The independent resource on global security

8. Nuclear disarmament, arms control, non-proliferation and security

Contents

I. Introduction

II. Nuclear arms control involving China, Russia and the United States

III. Multilateral nuclear arms control, disarmament and non-proliferation processes

IV. Regional disarmament and non-proliferation dynamics

V. Nuclear safety and security during armed conflict

VI. Conclusions

Nuclear disarmament, arms control and non-proliferation are replete with challenges. By the end of 2024 nuclear dis-armament appeared more elusive than at any point since the end of the cold war, especially since strategic dialogue between Russia and the United States has effectively ceased. There were more positive develop-ments in the engagement between China and the USA, but dialogue on nuclear weapon-related issues was undermined by tensions over the USA’s support for Taiwan as well as its economic sanctions against China. The looming expiry of the 2010 Russia–USA Treaty on Measures for the Further Reduction and Limitation of Strategic Offensive Arms (New START) in 2026, combined with arguments in the USA for strengthening deterrence to counter China’s expanding nuclear arsenal, raise the prospect of an unregulated nuclear arms build-up in the future. The growing nuclear risks and ten-sions between great powers also continued to cast a shadow over key multi-lateral nuclear arms control, disarmament and non-proliferation frame-works in 2024.

 

The NPT review cycle

The abbreviated review cycle of the 1968 Treaty on the Non-Proliferation of Nuclear Weapons (NPT) continued with the second preparatory committee meeting held in Geneva in advance of the 2026 NPT Review Conference.
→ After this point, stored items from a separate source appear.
We ran PBEsol on diffusion of oxygen along the Σ5 (310)[001] symmetrical tilt grain boundary in body-centered cubic molybdenum (remark: the same calculation in r2SCAN missed its lab check; the saddle lies below the minimum in this method, so it's no true barrier) and found that its activation energy in the easiest direction minus the bulk value is 0.94 eV and its activation energy in the easiest direction minus the bulk value, plus the segregation energy is -1.28 eV.

When the gas-phase dissociation CH2F2⁺ → CH2F + F⁺ is calculated with ωB97M-V//ωB97X-D3(BJ) (remark: not checked against measurements), the reaction energy for dissociation at 0 K is 10.13 eV.

When O2 adsorbed on TiN(111) with a full monolayer of NH at the next N lattice sites (coverage 1.08 × 10¹⁴ cm⁻², molecular state) is calculated with vdW-DF2 (remark: an idealized termination; a bond of the surface opens), the closest bonding distance of adsorbate O to surface Ti is 1.88 Å.

We ran DD-PBE0 on HSE06 geometries on an As atom occupying a N lattice site (AsN) in β-N4Si3 (P63/m, #176) (charge -3, spin 1/2, on the N site with 3 Si at a mean 1.74 Å, about C1 symmetry, nucleus: Si with 3 N at 1.80 to 1.98 Å and 1 As at 2.28 Å, 2.28 Å from the atom with the most spin) (remark: this charge is never the stable one; the isotropic part lacks core polarization) and found that its isotropic hyperfine interaction with the ²⁹Si nucleus is -156 MHz and its A_dip(²⁹Si) (A∥ = A_iso + 2A_dip) is -13.4 MHz.

We ran r2SCAN on r2SCAN+rVV10 geometries on V_O at the 180° (100) domain wall in orthorhombic Pca2_1 Hf0.5Zr0.5O2 (with the tetragonal pattern reversed and the polar layers in register, cations ordered in planes that alternate along c, charge +2, defect at (0.25, 0.75, 0.25) of the non-polar parent's cell, 3-fold O site, one defect per 51 Å² of wall) (remark: not checked against measurements; uncorrected for its images' field, which can attract the wall) and found that its absolute energy difference between the two domains is 0.010 eV.

We ran r2SCAN + defect scattering theory on off-center Cl on Mo's site in Mo5Si3 (I4/mcm) (the 4b Mo site) (remark: not checked against measurements) and found that its direction-averaged residual resistivity per atomic percent in the dilute limit is 59.7 μΩ cm per at.%, its a-axis residual resistivity per atomic percent in the dilute limit is 55.0 μΩ cm per at.% and its out-of-plane (c-axis) residual resistivity per at.%, dilute limit is 69.3 μΩ cm per at.%.

We ran B3LYP-D4/C-PCM on the transition state in the aqueous cleavage of the In-N bond of InCl2(H2O)-NH2 (a cluster model of InN) by acid hydrolysis with H3O⁺ (3 further explicit waters, etchant at 1 mol/L, hydrolysis; at this point: In-N breaks and H transfer) and found that its In–N distance to the leaving group is 3.012 Å and its magnitude of the imaginary vibrational frequency is 155 cm^-1.

When the first transition state in the aqueous cleavage of the Ge-F bond of Ge(OH)3-F by H3PO4 (3 further explicit waters, etchant at 1 mol/L, associative path; at this point: Ge-O forms and 2 H transfers) is calculated with ωB97M-V/SMD//B3LYP-D4, the Wiberg bond index of the Ge–F bond to the leaving group is 0.58, the central Ge atomic charge (IAO) is 1.82 e, the IAO charge on the leaving F is -0.60 e and the Wiberg bond index of the forming Ge–O bond is 0.21.

When the reaction Si(OH)3(N(CH3)2) + H2O = CH3(NHCH3) + Si(OH)4 (aqueous, as written) (solutes in molecular (undissociated) form, 1 M in pure water, implicit solvation only) is calculated with PBE0-D3(BJ)/SMD//B3LYP-D4 (remark: checked against only a few measurements), the ΔG of reaction (25 °C) is -60.9 kJ mol⁻¹.

When a P4mm BaTiO3(001) slab between two RuO2-terminated SrRuO3(001) electrodes held at the same potential (17 cation planes thick, ending in BaO, cubic perovskite SrRuO3 strained to fit the film, abrupt single-domain model, with La in place of all the outermost cations at its top interface, polarized away from the top interface, reached by spontaneous reversal from the opposite polarity, planes counted from the interface that the polarization points away from) is calculated with r2SCAN+rVV10 (remark: not checked against measurements), the layer-resolved out-of-plane cation–anion polar shift (cation layer 7) is 0.11 Å, the layer-resolved out-of-plane cation–anion polar shift (cation layer 8) is 0.13 Å, the layer-resolved out-of-plane cation–anion polar shift (cation layer 9) is 0.11 Å, the layer-resolved out-of-plane cation–anion polar shift (cation layer 10) is 0.13 Å, the layer-resolved out-of-plane cation–anion polar shift (cation layer 11) is 0.11 Å and the layer-resolved out-of-plane cation–anion polar shift (cation layer 12) is 0.13 Å.

When H2 adsorbed on methylated amorphous SiO2 (a model of SiOCH), with 2.8 Si-CH3 and 1.4 OH per nm², carrying the product of O-H* + Mo(NtBu)2(NMe2)2 → O-Mo(NtBu)2(NMe2)* + HNMe2 (1.45 nm² supercell) is calculated with r2SCAN+rVV10 (remark: not checked against measurements; one patch of a glass that a learned potential made; the reference surface relaxed to a lower form; the slab may have a lower form), the adsorption energy for molecular (undissociated) adsorption, negative if favourable is -0.07 eV.

We ran HSE06 on r2SCAN geometries on an O atom (bonded to 1 Ga and 2 Zn; 3.12 Å from the defect) at an O vacancy (charge 0; the missing O was bonded to 2 Ga and 2 Zn; nearest metals Ga at 1.4 Å, Ga at 1.6 Å, Zn at 2.1 Å, Zn at 2.5 Å and Zn at 3.3 Å) in amorphous In-Ga-Zn-O (In:Ga:Zn = 1:3:6) (remark: such values missed their lab check; a learned potential made the glass) and found that its C_Q (e²qQ/h) of ¹⁷O is 5.71 MHz.

We ran r2SCAN+rVV10 on HfO2:(Sc,F) in the polar Pca2₁ phase, 6.25% cation-site Sc and 3.12% anion-site F (fully relaxed, single Hf30Sc2O62F2 SQS) and found that its effective number of nearest neighbors of F is 2.9 and its average length of bonds to F is 2.205 Å.

When polar orthorhombic (Pca21) HfO2 with Ce on 9.38% of the cation sites (stress-free, one quasi-random Hf29Ce3O64 cell) is calculated with HSE06 on r2SCAN+rVV10 geometries (remark: not checked against measurements), the computed band gap (counting any defect levels) is 3.96 eV.

When the gas-phase reaction cyclo[CH2CH2CH2CH2CHCH] → cyclo[CH2CH2CH2CHCHCH] + H is calculated with PBE0-D3(BJ) (remark: not checked against measurements), the enthalpy change for the reaction at 298 K is 330.3 kJ mol⁻¹ and the entropy change of the reaction at 298 K and 1 bar is 120 J/(mol K).

We ran rev-vdW-DF2 on the Hf_Ni defect 0.3 Å beneath the Ni/Si-terminated (111) surface of NiSi (indexed with b < a < c, Hf off-site after relaxation) (remark: this method missed its lab check on pure metals; reference state: metastable, as a structure with a displaced host atom lies lower) and found that its impurity segregation energy, E(this site) − E(same site type 4.0 Å deep) is -1.50 eV.

When an As atom occupying an O lattice site (AsO) in monoclinic Ga2O3 (3-fold O site (bonded to 2 tetrahedral Ga), q = -1, off-site As, without phonon–carrier scattering, defect density 1e20 cm⁻³) is calculated with PBEsol (partly with r2SCAN force constants) + T-matrix and Boltzmann transport (remark: the same calculation in r2SCAN missed its lab check on dopants that give free carriers; the defect's scattering is probably a little low; the longest shear waves are probably too slow), the mean defect-induced phonon scattering rate at 1 THz is 1.4 ns⁻¹.

When Hg (R-3m, #166) (DFT-r2SCAN optimised crystal structure) is calculated with r2SCAN + SOC (remark: the lattice has imaginary phonons at 295 K in one or more functionals), the average carrier speed at the Fermi level is 14.3 ×10⁵ m/s.

When an F atom (bonded to Cl, and to Al of the surface) of intact adsorbed ClF3 on bare α-Al2O3(0001) (coverage 0.73 per nm²) is calculated with r2SCAN+rVV10 (remark: at best metastable, as a reacted form is lower), the bonded F–Cl distance is 1.94 Å, the F–Al bond length to the surface is 1.83 Å and the height z (z = 0 at the top heavy atom of the adsorbate-free surface) is 2.1 Å.

We ran r²SCAN on N on O's site in amorphous In-Ga-Zn oxide (In:Ga:Zn = 2:1:3) (at an O site originally bonded to Ga at 1.78 Å, Zn at 1.88 Å, Zn at 1.97 Å) (remark: a learned potential made the glass; not checked against measurements, and a related check on crystals missed; the RPA puts such levels lower in energy; one site in one model) and found that its transition level ε(+1/-1) measured down from the CBM is 0.14 eV.

When the initial uptake of bis(ethylcyclopentadienyl)ruthenium with no inhibitor on Ru(0001), with a quarter layer of O in hcp hollows (2×2) versus methylated amorphous SiO2 (a model of SiOCH), with 2.8 Si-CH3 and 1.4 OH per nm² (P_prec = 10 Pa) is calculated with transition-state theory on rev-vdW-DF2//r2SCAN+rVV10 (no better than guessing on published processes) (remark: this method missed its lab check on sticking probabilities; first steps on ideal surfaces, not a film's selectivity; one patch of a glass that a learned potential made; the limits are for a further step that takes 1 s or no time; the slab may have a lower form; this approach missed its lab check on selectivity; uptake on O-covered Ru may be too high; uptake on SiOCH may be too high), the lower limit of log10 of the uptake rate on O-covered Ru over that on SiOCH (150 °C) is 19.1 and the upper limit of log10 of the uptake rate on O-covered Ru over that on SiOCH (150 °C) is 22.

We ran rev-vdW-DF2 on the band of the Si-Cl stretch of Cl bonded to Si (mixed with the antisymmetric Si-C stretch of C bonded to four Si; skeletal bend at C bonded to four Si; the higher in wavenumber of 2 such; one mode per cell) at the reacting site after the step SiH2Cl2(g) → SiH2Cl* + Cl* (at the two atoms of one dimer (bare Si and bare C)) on Si(001)-(2×1):H surface (termination intact outside the sites involved) (cell area 2.4 nm²) (remark: the product may have lower forms) and found that its harmonic frequency is 571 cm^-1.

We ran r2SCAN+rVV10//rev-vdW-DF2 on the reaction Rh(C2H4)2(acac)(g) + 23/4 O2(g) → Rh(s) + 2 C2H4(g) + 5 CO2(g) + 7/2 H2O(g) (acac: acetylacetonate) (remark: this method missed its lab check, putting depositions too far uphill) and found that its electronic energy change of the reaction, ΔE is -22.86 eV, its Δ_rG at 200 °C, p_i = 1 bar for every gas is -25.37 eV, its Δ_rG at 300 °C, p_i = 1 bar for every gas is -25.89 eV and its Δ_rG at 400 °C, p_i = 1 bar for every gas is -26.40 eV.

When Si on Al's site in wurtzite AlN (P63mc) (charge +1, C3v symmetry, atom: the defect's Si, with 4 N as neighbours) is calculated with RPBE at r2SCAN's lattice, the Einstein frequency along the stiffest axis (all other atoms fixed) is 547 cm^-1.

We ran ωB97X-D3(BJ) on gaseous Si(CF3)Cl2⁻ (singlet, anion of: dichloro(trifluoromethyl)silicon) and found that its ZPE is 0.454 eV, its harmonic wavenumber of the lowest-frequency vibration is 55 cm^-1 and its highest ν_harm is 1199 cm^-1.

When the reaction O-H* + TiCl4 → O-TiCl3* + HCl (first ligand exchange) on amorphous InGaZnO4 surface bearing 6.9 OH groups per nm² (1.16 nm² surface cell) is calculated with rev-vdW-DF2//r2SCAN+rVV10 (remark: r2SCAN+rVV10 missed its lab check on barriers; a barrierless path may exist; one patch of a glass that a learned potential made; other bonds change too), the activation energy relative to the initial point of the path is 1.06 eV, the apparent barrier referenced to separated reactants is -0.72 eV, the activation energy of the reverse reaction starting from the adsorbed products is 0.35 eV and the overall reaction barrier, maximum energy rise from any state to a subsequent state, including product desorption is 1.06 eV.

We ran r²SCAN on Ca on Zr's site at the I2 stacking fault on (0001) in Zr (P63/mmc) (remark: this method missed its lab check; the reference site may not be converged) and found that its Δγ per 1% of sites (dilute random solution estimate) is 1.0 mJ/m².

When the fragmentation of NBr into nitrogen and bromine atoms in the vapor phase is calculated with CCSD(T)//ωB97X-D3(BJ) (remark: not checked against measurements), the bond dissociation energy D_0 is 2.02 eV.

When an isolated He⁰–Ne⁰ atom pair (lowest state found, referenced to the free atoms) is calculated with scalar-relativistic Hartree-Fock (remark: the same calculation in r2SCAN missed its lab check on noble gases' repulsion below 80 eV), the interaction energy at a separation of 2 Å is 0.146 eV, the interaction energy at a separation of 2.2 Å is 0.060 eV and the interaction energy at a separation of 2.4 Å is 0.024 eV.

We ran r²SCAN on an O atom (bonded to 3 Ga; 2.84 Å from the defect) at an O vacancy holding one H (charge +1; as H on metal; the missing O was bonded to 1 In, 1 Ga and 2 Zn; nearest metals Ga at 1.7 Å, Zn at 2.1 Å, Zn at 2.3 Å, In at 2.8 Å and Ga at 3.5 Å) in amorphous In-Ga-Zn-O (In:Ga:Zn = 1:3:2) (remark: such values missed their lab check; a learned potential made the glass) and found that its C_Q (e²qQ/h) of ¹⁷O is 6.16 MHz and its asymmetry η_Q of the quadrupole coupling tensor is 0.44.

We ran scalar-relativistic LDA on an isolated Cs⁰–Hf⁰ atom pair (different orbitals for different spins, lowest state found) (remark: unlike r2SCAN's) and found that its excess of α over β electrons at an interatomic distance of 0.5 Å is 3, its excess of α over β electrons at an interatomic distance of 1.3 Å is 1 and its excess of α over β electrons at an interatomic distance of 1.4 Å is 3.

When the gas-phase reaction ZnCl(dmae) → ZnCl + dmae (dmae: 2-dimethylaminoethoxo) is calculated with a collision-limit estimate on ωB97M(2)//PBE0-D3(BJ) (remark: not checked against measurements), the log10(k∞,max/s⁻¹) at 200 °C is -27.6, the log10(k∞,max/s⁻¹) at 300 °C is -19.4 and the log10(k∞,max/s⁻¹) at 400 °C is -13.6.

Simulation summary

Crystal	Symmetry	Case	experimental value	Functional	Remark	Result
Heusler YPd₂Pb	#225	-	-	DFT-r2SCAN	-	vibrational Helmholtz energy A_vib at 50 K 14 meV per atom; vibrational Helmholtz energy A_vib at 100 K 5 meV per atom; vibrational Helmholtz energy A_vib at 200 K -29 meV per atom; vibrational Helmholtz energy A_vib at 298 K -75 meV per atom; vibrational Helmholtz energy A_vib at 600 K -260 meV per atom; vibrational Helmholtz energy A_vib at 1000 K -565 meV per atom
monoclinic K₃Ca₂RuO₆	#12	at 300 K	-	DFT-r2SCAN	-	frequency ω at which the normalized cumulative κL of 100 nm grains reaches 50% 89 cm-1; frequency ω at which the normalized cumulative κL of 100 nm grains reaches 90% 242 cm-1
monoclinic CaSnV₂O₈	#12	-	-	DFT-r2SCAN	-	ΔE_hull 2 meV per atom; atomisation energy per atom 5.70 eV atom⁻¹; ρ_calc 3.81 g/cm³; ΔHf (incl. SOC) -2.576 eV atom⁻¹
triclinic AgTeS	#1	-	-	r2SCAN+rVV10	-	atomic volume 24.1 Å3/atom
orthorhombic CdZnO₂	#33	-	-	r2SCAN+SOC	The undoped crystal's own electrons and holes change the coefficient by 10 μV/K or more up to 10¹⁹ per cm³ at 600 K and up to 10²⁰ at 900 K, and the second set's often at heavier doping and lower temperature too. Those values, of which some even have their sign reversed, hang on the gap, and on giving electrons and holes the same relaxation time. r2SCAN usually makes a gap too narrow. HSE06 gives these bands a gap of 1.59 eV	thermoelectric power of the undoped crystal at 300 K with density-of-states scattering -739 μV/K; thermoelectric power of the undoped crystal at 600 K with density-of-states scattering -341 μV/K; thermoelectric power of the undoped crystal at 900 K with density-of-states scattering -214 μV/K
hexagonal Mo₂Ga₂C	#194	at 300 K	-	DFT-r2SCAN	-	phonon frequency below which 50% of the heat is carried 74 cm-1; phonon frequency below which 90% of the heat is carried 205 cm-1
monoclinic NdEr₃S₆	#11	-	-	DFT-r2SCAN	-	Fröhlich polaron constant α of conduction electrons 1.53; polaron binding energy for electrons 58 meV; electron polaron mass 0.95 m_e; Fröhlich electron-phonon coupling parameter for holes 1.64; hole polaron binding energy 63 meV; polaron-renormalized hole effective mass 1.0 m_e
beta′-As2Te3	P21/m	-	As2Te3 (alpha, monoclinic, C2/m): highest zone-centre phonon 200 cm⁻¹ (powder, 300 K, Raman spectroscopy)	r2SCAN+rVV10	has imaginary modes; without LO-TO splitting	highest phonon wavenumber at q = 0 (without LO–TO splitting) 207 cm-1
Ca3Al2P4	C2/c	at 300 K	-	DFT-r2SCAN	-	frequency ω at which the normalized cumulative κL of 100 nm grains reaches 50% 78 cm-1; frequency ω at which the normalized cumulative κL of 100 nm grains reaches 90% 223 cm-1
Zr2Se3S	Pmn21	-	-	r2SCAN+rVV10 and r2SCAN	signs depend on the cell's orientation	piezoelectric charge constant (d15) 10.8 pC/N; piezoelectric charge constant (d24) 10.2 pC/N; piezoelectric charge constant (d31) 0.0 pC/N; piezoelectric charge constant (d32) 0.0 pC/N; piezoelectric charge constant (d33) -1.8 pC/N
monoclinic NaNbO₂F₂	#14	mobile holes (h⁺)	-	r2SCAN+SOC	The holes are so heavy that they may hop rather than move in bands, which the calculation assumes	Seebeck coefficient α for a doping density of 1e+18/cm³ at 300 K 791 μV/K; Seebeck coefficient α for a doping density of 1e+19/cm³ at 300 K 592 μV/K; Seebeck coefficient α for a doping density of 1e+20/cm³ at 300 K 394 μV/K; Seebeck coefficient α for a doping density of 1e+21/cm³ at 300 K 194 μV/K
orthorhombic Sc₂Se₂S	#71	at 300 K	-	DFT-r2SCAN	-	a-axis phonon thermal conductivity κph 12 W/mK; b-axis lattice thermal conductivity 9.8 W/mK; LTC along the c-axis 5.2 W/mK
orthorhombic LiZnPO₄·H₂O	#33	electron carriers	-	HSE06+SOC	-	Seebeck coefficient α for a doping density of 1e+18/cm³ at 900 K -556 μV/K; Seebeck coefficient α for a doping density of 1e+19/cm³ at 900 K -359 μV/K; Seebeck coefficient α for a doping density of 1e+20/cm³ at 900 K -174 μV/K
fergusonite gadolinium tantalate	#15	-	-	DFT-PBEsol	-	band center of the strongest IR absorption 528 cm-1; maximum IR mode intensity 1364 km/mol; total infrared intensity 6237 km/mol; highest infrared-active longitudinal optical mode frequency 810 cm-1
monoclinic FePO₄·H₂O	#15	at 300 K	-	r2SCAN+U	-	median MFP of heat-carrying phonons 23 nm; v_median of heat-carrying phonons 3.3 km/s; median τph (heat carriers) 6.6 ps
Cu3POSe3	Cm	electrons	-	r2SCAN+SOC	The undoped crystal's own electrons and holes change the coefficient by 10 μV/K or more up to 10¹⁸ per cm³ at 600 K and up to 10¹⁹ at 900 K, and the second set's often at heavier doping and lower temperature too. Those values hang on the gap, and on giving electrons and holes the same relaxation time. r2SCAN usually makes a gap too narrow. HSE06 gives these bands a gap of 1.28 eV	highest power factor normalised by the relaxation time at 300 K with a Seebeck coefficient of magnitude no less than 100 microvolts per K 2.4 ×10¹⁰ W/(m K² s); highest power factor normalised by the relaxation time at 600 K with a Seebeck coefficient of magnitude no less than 100 microvolts per K 24 ×10¹⁰ W/(m K² s)
trigonal BaMg₂Sb₂	#164	-	-	r2SCAN+rVV10	-	vibrational Helmholtz energy A_vib at 50 K 25 meV per atom; vibrational Helmholtz energy A_vib at 100 K 20 meV per atom; vibrational Helmholtz energy A_vib at 200 K -3 meV per atom; vibrational Helmholtz energy A_vib at 298 K -38 meV per atom; vibrational Helmholtz energy A_vib at 600 K -188 meV per atom; vibrational Helmholtz energy A_vib at 1000 K -446 meV per atom
tetragonal diindium pentatelluride	#87	mobile holes (h⁺)	-	HSE06+SOC	-	Seebeck coefficient α for a doping density of 1e+18/cm³ at 600 K 678 μV/K; Seebeck coefficient α for a doping density of 1e+19/cm³ at 600 K 479 μV/K; Seebeck coefficient α for a doping density of 1e+20/cm³ at 600 K 283 μV/K; Seebeck coefficient α for a doping density of 1e+21/cm³ at 600 K 95 μV/K
CaPdBN	P4/nmm	electrons	-	HSE06+SOC	-	highest power factor normalised by the relaxation time at 300 K with a Seebeck coefficient of magnitude no less than 100 microvolts per K 16 ×10¹⁰ W/(m K² s); highest power factor normalised by the relaxation time at 600 K with a Seebeck coefficient of magnitude no less than 100 microvolts per K 62 ×10¹⁰ W/(m K² s)
K4Na2TeO6	P21/c	-	-	DFT-r2SCAN	-	centroid of the K-projected phonon DOS 143 cm-1; centroid of the Na-projected phonon DOS 208 cm-1; centroid of the Te-projected phonon DOS 242 cm-1; centroid of the O-projected phonon DOS 388 cm-1
orthorhombic Sr₂BiVO₆	#36	mobile holes (h⁺)	-	HSE06+SOC	-	Seebeck coefficient α for a doping density of 1e+18/cm³ at 300 K 706 μV/K; Seebeck coefficient α for a doping density of 1e+19/cm³ at 300 K 508 μV/K; Seebeck coefficient α for a doping density of 1e+20/cm³ at 300 K 309 μV/K; Seebeck coefficient α for a doping density of 1e+21/cm³ at 300 K 107 μV/K
rhombohedral Ba₃SmInS₆	#167	-	-	DFT-HSE06	-	ε∞ 5.27; RI 2.29; Δn 0.124; normal-incidence reflectivity from ε∞ 0.154; αe 41.3 Å³ per formula unit
monoclinic LiSr₂ReN₄	#11	-	-	DFT-r2SCAN	-	total (electronic + ionic) dielectric constant 13.1
tetragonal MgAl₂SiN₄	#121	mobile holes (h⁺)	-	HSE06+SOC	-	Seebeck coefficient α for a doping density of 1e+18/cm³ at 600 K 832 μV/K; Seebeck coefficient α for a doping density of 1e+19/cm³ at 600 K 633 μV/K; Seebeck coefficient α for a doping density of 1e+20/cm³ at 600 K 435 μV/K; Seebeck coefficient α for a doping density of 1e+21/cm³ at 600 K 238 μV/K
Ba3LaIrO6	R-3c	-	-	DFT-r2SCAN	-	ε∞ 4.84; ε_ion 12.5; RI 2.20; Δn 0.164; normal-incidence reflectivity from ε∞ 0.141; αe 24.8 Å³ per formula unit
MnNb3S6	P6322	-	-	DFT-r2SCAN	-	average on-site force constant of Mn 79 N/m; average on-site force constant of Nb 278 N/m; average on-site force constant of S 175 N/m
hexagonal Nb₄InAlC₂	#187	-	-	DFT-r2SCAN	-	ρ (I ∥ a) at 300 K 17 uOhm cm; ρc(300 K) 73 uOhm cm
tetragonal Hf₇ZrO₁₆	#119	-	-	DFT-r2SCAN	-	highest infrared-active longitudinal optical mode frequency 727 cm-1
tetragonal SrZnCl₄	#88	-	-	r2SCAN and r2SCAN+rVV10	-	total (electronic + ionic) dielectric constant 8.0
FeSeS	Pmn21	-	-	DFT-r2SCAN	-	centroid of the Fe-projected phonon DOS 274 cm-1; centroid of the Se-projected phonon DOS 207 cm-1; centroid of the S-projected phonon DOS 323 cm-1
tetragonal BeCdGe₂P₄	#82	at 600 K	-	DFT-r2SCAN	-	a-axis phonon thermal conductivity κph 9.7 W/mK; b-axis lattice thermal conductivity 9.7 W/mK; LTC along the c-axis 7.9 W/mK
Cu2ZnSnS4	Pmn21	-	-	DFT-r2SCAN	-	average on-site force constant of Cu 62 N/m; average on-site force constant of Zn 103 N/m; average on-site force constant of Sn 208 N/m; average on-site force constant of S 146 N/m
First-principles data

| Compound | Space group | System | Theory | Remark | Result |
|---|---|---|---|---|---|
| ordered Sn0.5Ge0.5S0.25Se0.75 | Pm, no. 6 | superlattice period 4 + 4 | LDA | - | hole mass (harmonic mean over directions) 0.310 m_e |
| BiSbO4 (bismuth antimonate) | I4_1/a, no. 88 | - | WC | - | hole mass (harmonic mean over directions) 1.290 m_e |
| ZnGa2S4 (zinc thiogallate) | P-42m, no. 111 | - | HLE17 | doubtful | hole mass (harmonic mean over directions) 0.714 m_e |
| ordered Cs0.5K0.5AuCl4 | P-1, no. 2 | superlattice period 2 + 2 | GGA-PBEsol | doubtful | hole mass (harmonic mean over directions) 5.036 m_e |
| Cu2C2N2SeS | P3m1 | 2 + 2 superlattice | GGA-PBEsol | - | hole mass (harmonic mean over directions) 0.620 m_e |
| Re2AlGaSi2 | P21/m | 2 + 2 superlattice | r²SCAN-L | doubtful | hole mass (harmonic mean over directions) 0.255 m_e |
| As2 C1 Cs1 K1 | C2/m, no. 12 | superlattice period 2 + 2 | HSE | - | hole mass (harmonic mean over directions) 1.076 m_e |
| K1 Na1 Te1 | P4/nmm, no. 129 | - | r²SCAN | doubtful | hole mass (harmonic mean over directions) 0.807 m_e |
| Ag1 Cd1 La1 P2 | P3m1, no. 156 | - | GGA-PBEsol | - | hole mass (harmonic mean over directions) 0.238 m_e |
| ordered RbTe0.5Se0.5S2 | P1, no. 1 | - | HSE | doubtful | hole mass (harmonic mean over directions) 1.659 m_e |
| Cd1 Cu2 Ge1 S2 Se2 | Fmm2, no. 42 | superlattice period 1 + 1 | HLE17 | - | hole mass (harmonic mean over directions) 0.473 m_e |
| ordered SnSbO2I0.5Cl0.5 | Amm2, no. 38 | - | GGA-PBEsol | doubtful: it relaxed to a cell whose proportions differ from the given one's by over 8% | hole mass (harmonic mean over directions) 0.803 m_e; shear modulus (Hill average) 26.09 GPa; Young's modulus (Hill average) 65.30 GPa; highest zone-centre vibration of the computed cell 509.9 cm⁻¹; Poisson's ratio (Hill average) 0.252; longitudinal speed of sound in a polycrystal 3.580 km/s |
| ordered Sr0.5Ca0.5AgP | P-3m1, no. 164 | - | HSE | - | hole mass (harmonic mean over directions) 0.125 m_e |
| wurtzite-derived Zn2PN3 | - | - | r²SCAN | - | hole mass (harmonic mean over directions) 0.847 m_e |
| Br2 I1 La1 | P2_1/m, no. 11 | - | r²SCAN | - | hole mass (harmonic mean over directions) 0.979 m_e |
| HfO2 (hafnia) | Pmn2_1, no. 31 | - | PBEsol+SOC | doubtful | hole mass (harmonic mean over directions) 3.293 m_e |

1. orthorhombic Mg₂Ge₂O₄(O₂) (Pmma): DD-RSH-CAM with spin-orbit coupling calculated DD-RSH-CAM minimum direct gap minus fundamental gap 0.07 eV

Formula	Theory	Remark	Valence band offset (barrier for holes from GaN into Al₀.₅B₀.₅O₀.₃₃N₀.₇₈) [eV]
amorphous Al₀.₅B₀.₅O₀.₃₃N₀.₇₈/GaN	r²SCAN with hybrid band edges	a learned potential made the glass	-0.454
When ZnSb2O3Br2 [P-1] is calculated with r2SCAN+rVV10, the zinc 3d occupation number per atom is 9.9, the centroid of the occupied Zn 3d PDOS (E_VBM = 0) is -5.11 eV, the antimony 5s occupation number per atom is 1.6, the centroid of the occupied Sb 5s PDOS (E_VBM = 0) is -6.39 eV, the antimony 5p occupation number per atom is 1.6 and the centroid of the occupied Sb 5p PDOS (E_VBM = 0) is -3.49 eV.
When MnMg₂BiO₆ [Cmcm, No. 63] is calculated with r2SCAN+U, the oxygen 2p occupation number per atom is 5.1 and the centroid of the occupied O 2p PDOS (E_VBM = 0) is -3.12 eV.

Dissatisfaction with the pace of nuclear disarmament, concerns over the increased salience of nuclear weapons in international politics, and disagreements over a slew of other issues demonstrated that reaching consensus in this review cycle will remain difficult.

 

The Comprehensive Nuclear-Test-Ban Treaty

When, and if, the 1996 Comprehensive Nuclear-Test-Ban Treaty (CTBT) enters into force, it will ban nuclear weapon tests, and all other nuclear explosions, every-where. Papua New Guinea ratified the CTBT in 2024, bringing the total number of ratifying states to 178. After revoking its ratification of the CTBT in 2023, Russia signalled its readiness to resume nuclear tests if the USA were to do so. From its side, the USA, which has signed but not ratified the treaty, continued with its policy of increasing transparency by organizing a visit by a delegation of international officials to its nuclear test site facilities.

 

The Treaty on the Prohibition of Nuclear Weapons

The 2017 Treaty on the Prohibition of Nuclear Weapons (TPNW) aims to completely eliminate nuclear weapons. It continued to garner international support from non-nuclear weapon states in 2024, with ratifications by Indonesia, São Tomé and Príncipe, Sierra Leone, and Solomon Islands bringing the number of states parties to 73. A further 25 states had signed but not yet ratified the treaty as of the end of the year.

 

In preparation for the third Meeting of States Parties of the TPNW in 2025, informal working groups continued the intersessional process. Some of the focus areas of the process were reflected in resolutions adopted by the United Nations General Assembly, including a resolution establishing an independent scientific panel to study the effects of nuclear war. The resolution was approved with the support of 144 states, including nuclear-armed China, with only three states voting against (France, Russia and the United Kingdom). The last such UN-mandated study on this topic was issued in 1988.

 

Regional disarmament and non-proliferation dynamics

The tense security situation on the Korean peninsula highlighted escalation risks amid continuing diplomatic deadlock in addressing the challenge of nuclear disarmament in the Democratic People’s Republic of Korea (North Korea). It also contributed to proliferation concerns by fuelling the debate within the Republic of Korea (South Korea) on the possibility of acquiring nuclear weapons in response to the perceived threat from North Korea.

 

In the Middle East, Iran’s political calculus regarding its nuclear status was increasingly affected by its escalating conflict with Israel during 2024. Domestic debates considered the potential benefits of a nuclear deterrent in addressing military vulnerability, while the Iranian government continued to signal readiness for nuclear restraint through negotiations on reviving the Joint Comprehensive Plan of Action, from which the USA withdrew in 2018.

 

Arab states and Iran also reiterated their commitment to the norm against nuclear weapons at the fifth UN Conference on the Establishment of a Middle East Zone Free of Weapons of Mass Destruction, which took place in November 2024. As in previous years, Israel—the region’s only nuclear-armed state—was invited but did not participate. The participants (22 Middle Eastern and African states) identified Israel’s absence as a key challenge.

 

Attacks on Ukrainian nuclear sites

The repeated attacks on Ukrainian nuclear power plants in 2024 underscored the absence of normative frameworks to address challenges to nuclear security and nuclear safety in conditions of a major armed conflict. Russia’s continued targeting of critical infrastructure in Ukraine added to the nuclear safety, security and safeguards challenges in 2024. The International Atomic Energy Agency maintained a consistent presence in Ukraine throughout 2024.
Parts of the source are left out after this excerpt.